▸ ABOUT THIS EXERCISE:
In the thread on inter thread communication for scalability, what does a thread have to do if it tries to acquire a clean container and the shared queue is empty? Please answer in a few words or one sentence.

Re: [zeromq-dev] Inter thread communication for scalability

Kenneth Adam Miller Tue, 14 Jan 2014 13:25:33 -0800

I kind of think it would be the message passing, because obviously, if a
thread tries to acquire a clean container from the set of shared, and the
shared queue is empty, then it has to wait. I would much rather it receive
a signal for it to wake up, but maybe boost::lockfree has an answer to this
too...



On Tue, Jan 14, 2014 at 3:19 PM, Kenneth Adam Miller <
[email protected]> wrote:

> Actually, which do you think would result in a better design decision?
> Would using message passing result in a more scalable architecture? Where I
> could just change a variable to increase throughput on better processors.
>
>
> On Tue, Jan 14, 2014 at 3:09 PM, Kenneth Adam Miller <
> [email protected]> wrote:
>
>> Well, I'm just a type safety dork, so I tend to think that even losing
>> type information over one pointer, even if I know where that pointer is
>> going to end up what type it represents on the other side, is a bad thing.

▸ DATASET CONTENT:

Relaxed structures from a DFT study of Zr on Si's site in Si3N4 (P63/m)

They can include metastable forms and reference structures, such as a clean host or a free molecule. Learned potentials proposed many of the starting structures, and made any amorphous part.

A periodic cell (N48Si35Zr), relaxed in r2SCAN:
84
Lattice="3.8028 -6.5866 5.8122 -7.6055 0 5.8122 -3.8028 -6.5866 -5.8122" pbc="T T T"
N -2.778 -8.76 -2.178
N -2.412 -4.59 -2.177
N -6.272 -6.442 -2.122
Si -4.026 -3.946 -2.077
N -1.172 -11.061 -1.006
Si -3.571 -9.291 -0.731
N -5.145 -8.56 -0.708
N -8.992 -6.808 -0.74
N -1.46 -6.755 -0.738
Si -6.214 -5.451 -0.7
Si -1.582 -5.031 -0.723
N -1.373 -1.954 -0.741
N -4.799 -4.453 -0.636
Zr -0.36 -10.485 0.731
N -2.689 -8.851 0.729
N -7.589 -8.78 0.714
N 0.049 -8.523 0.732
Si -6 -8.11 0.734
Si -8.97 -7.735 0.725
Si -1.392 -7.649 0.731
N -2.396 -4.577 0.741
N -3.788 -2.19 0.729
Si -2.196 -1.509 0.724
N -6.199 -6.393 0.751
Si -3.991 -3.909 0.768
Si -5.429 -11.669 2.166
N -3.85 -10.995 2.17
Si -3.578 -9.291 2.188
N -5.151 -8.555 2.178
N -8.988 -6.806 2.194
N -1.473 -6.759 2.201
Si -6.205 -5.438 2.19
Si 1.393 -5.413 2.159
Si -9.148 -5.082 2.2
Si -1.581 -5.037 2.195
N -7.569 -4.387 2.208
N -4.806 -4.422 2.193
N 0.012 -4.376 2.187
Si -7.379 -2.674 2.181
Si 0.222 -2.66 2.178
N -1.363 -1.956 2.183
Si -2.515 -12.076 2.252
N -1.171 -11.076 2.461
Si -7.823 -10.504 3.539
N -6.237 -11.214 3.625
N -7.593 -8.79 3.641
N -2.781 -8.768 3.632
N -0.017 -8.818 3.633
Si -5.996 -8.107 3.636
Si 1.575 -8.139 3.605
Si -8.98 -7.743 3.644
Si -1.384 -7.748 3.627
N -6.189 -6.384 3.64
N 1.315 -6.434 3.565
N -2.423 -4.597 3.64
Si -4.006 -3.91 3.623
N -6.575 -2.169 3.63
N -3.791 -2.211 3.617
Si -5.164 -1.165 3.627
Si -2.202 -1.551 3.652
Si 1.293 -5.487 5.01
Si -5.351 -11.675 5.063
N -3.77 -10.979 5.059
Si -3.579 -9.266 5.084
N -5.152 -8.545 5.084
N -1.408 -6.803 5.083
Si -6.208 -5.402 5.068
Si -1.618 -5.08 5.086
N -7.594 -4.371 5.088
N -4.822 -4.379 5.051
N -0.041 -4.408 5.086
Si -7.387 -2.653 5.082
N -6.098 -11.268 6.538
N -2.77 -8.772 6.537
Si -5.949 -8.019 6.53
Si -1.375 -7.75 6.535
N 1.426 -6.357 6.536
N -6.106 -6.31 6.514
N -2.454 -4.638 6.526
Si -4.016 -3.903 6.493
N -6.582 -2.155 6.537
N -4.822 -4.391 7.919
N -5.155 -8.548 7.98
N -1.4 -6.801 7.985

==

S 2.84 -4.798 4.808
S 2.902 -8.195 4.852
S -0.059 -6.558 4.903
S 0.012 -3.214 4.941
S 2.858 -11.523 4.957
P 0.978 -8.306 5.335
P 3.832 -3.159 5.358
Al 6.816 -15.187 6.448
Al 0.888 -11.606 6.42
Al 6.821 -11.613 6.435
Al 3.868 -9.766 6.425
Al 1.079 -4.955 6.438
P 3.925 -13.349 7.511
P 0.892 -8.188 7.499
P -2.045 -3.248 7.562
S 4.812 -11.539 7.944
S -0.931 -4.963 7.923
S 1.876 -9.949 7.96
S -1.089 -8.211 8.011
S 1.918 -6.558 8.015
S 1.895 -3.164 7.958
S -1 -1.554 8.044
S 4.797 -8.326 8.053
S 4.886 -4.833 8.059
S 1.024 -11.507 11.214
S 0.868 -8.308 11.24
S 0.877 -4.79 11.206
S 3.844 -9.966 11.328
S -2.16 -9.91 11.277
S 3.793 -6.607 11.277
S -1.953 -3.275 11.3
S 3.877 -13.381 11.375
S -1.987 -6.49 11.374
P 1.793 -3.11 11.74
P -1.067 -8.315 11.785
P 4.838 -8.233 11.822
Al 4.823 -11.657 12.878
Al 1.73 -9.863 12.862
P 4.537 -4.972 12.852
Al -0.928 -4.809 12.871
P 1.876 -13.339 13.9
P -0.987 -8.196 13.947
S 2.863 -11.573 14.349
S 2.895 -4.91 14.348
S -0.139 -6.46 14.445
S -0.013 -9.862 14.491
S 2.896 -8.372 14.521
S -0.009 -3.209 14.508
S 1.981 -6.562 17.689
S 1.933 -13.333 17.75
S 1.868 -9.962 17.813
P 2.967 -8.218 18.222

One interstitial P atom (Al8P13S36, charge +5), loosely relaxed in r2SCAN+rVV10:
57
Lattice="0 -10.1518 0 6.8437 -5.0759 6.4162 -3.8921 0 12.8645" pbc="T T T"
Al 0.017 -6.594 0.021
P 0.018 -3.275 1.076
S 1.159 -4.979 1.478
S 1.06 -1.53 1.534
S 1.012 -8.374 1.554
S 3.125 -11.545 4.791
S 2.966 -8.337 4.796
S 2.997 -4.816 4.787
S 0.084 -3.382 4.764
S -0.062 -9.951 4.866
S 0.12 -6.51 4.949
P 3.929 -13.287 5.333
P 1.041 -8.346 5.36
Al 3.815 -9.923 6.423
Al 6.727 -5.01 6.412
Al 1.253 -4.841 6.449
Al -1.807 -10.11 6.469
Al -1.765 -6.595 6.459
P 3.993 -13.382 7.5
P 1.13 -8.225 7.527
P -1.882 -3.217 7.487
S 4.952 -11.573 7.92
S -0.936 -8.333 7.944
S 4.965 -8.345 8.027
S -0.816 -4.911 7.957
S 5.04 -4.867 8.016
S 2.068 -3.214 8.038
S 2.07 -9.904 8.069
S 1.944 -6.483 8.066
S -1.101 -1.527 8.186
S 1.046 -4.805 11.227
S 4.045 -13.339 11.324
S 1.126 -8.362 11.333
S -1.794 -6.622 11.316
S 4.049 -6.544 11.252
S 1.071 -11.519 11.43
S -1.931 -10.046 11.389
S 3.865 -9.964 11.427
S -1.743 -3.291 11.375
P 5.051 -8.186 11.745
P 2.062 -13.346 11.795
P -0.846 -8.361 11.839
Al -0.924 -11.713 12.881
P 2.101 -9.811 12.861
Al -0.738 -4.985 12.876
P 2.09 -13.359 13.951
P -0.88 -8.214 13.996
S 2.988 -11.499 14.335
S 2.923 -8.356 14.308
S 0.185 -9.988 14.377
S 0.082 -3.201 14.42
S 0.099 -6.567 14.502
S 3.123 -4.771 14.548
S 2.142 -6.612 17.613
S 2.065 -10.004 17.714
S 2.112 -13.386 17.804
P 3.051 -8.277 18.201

▸ TASK RESULT:
It has to wait.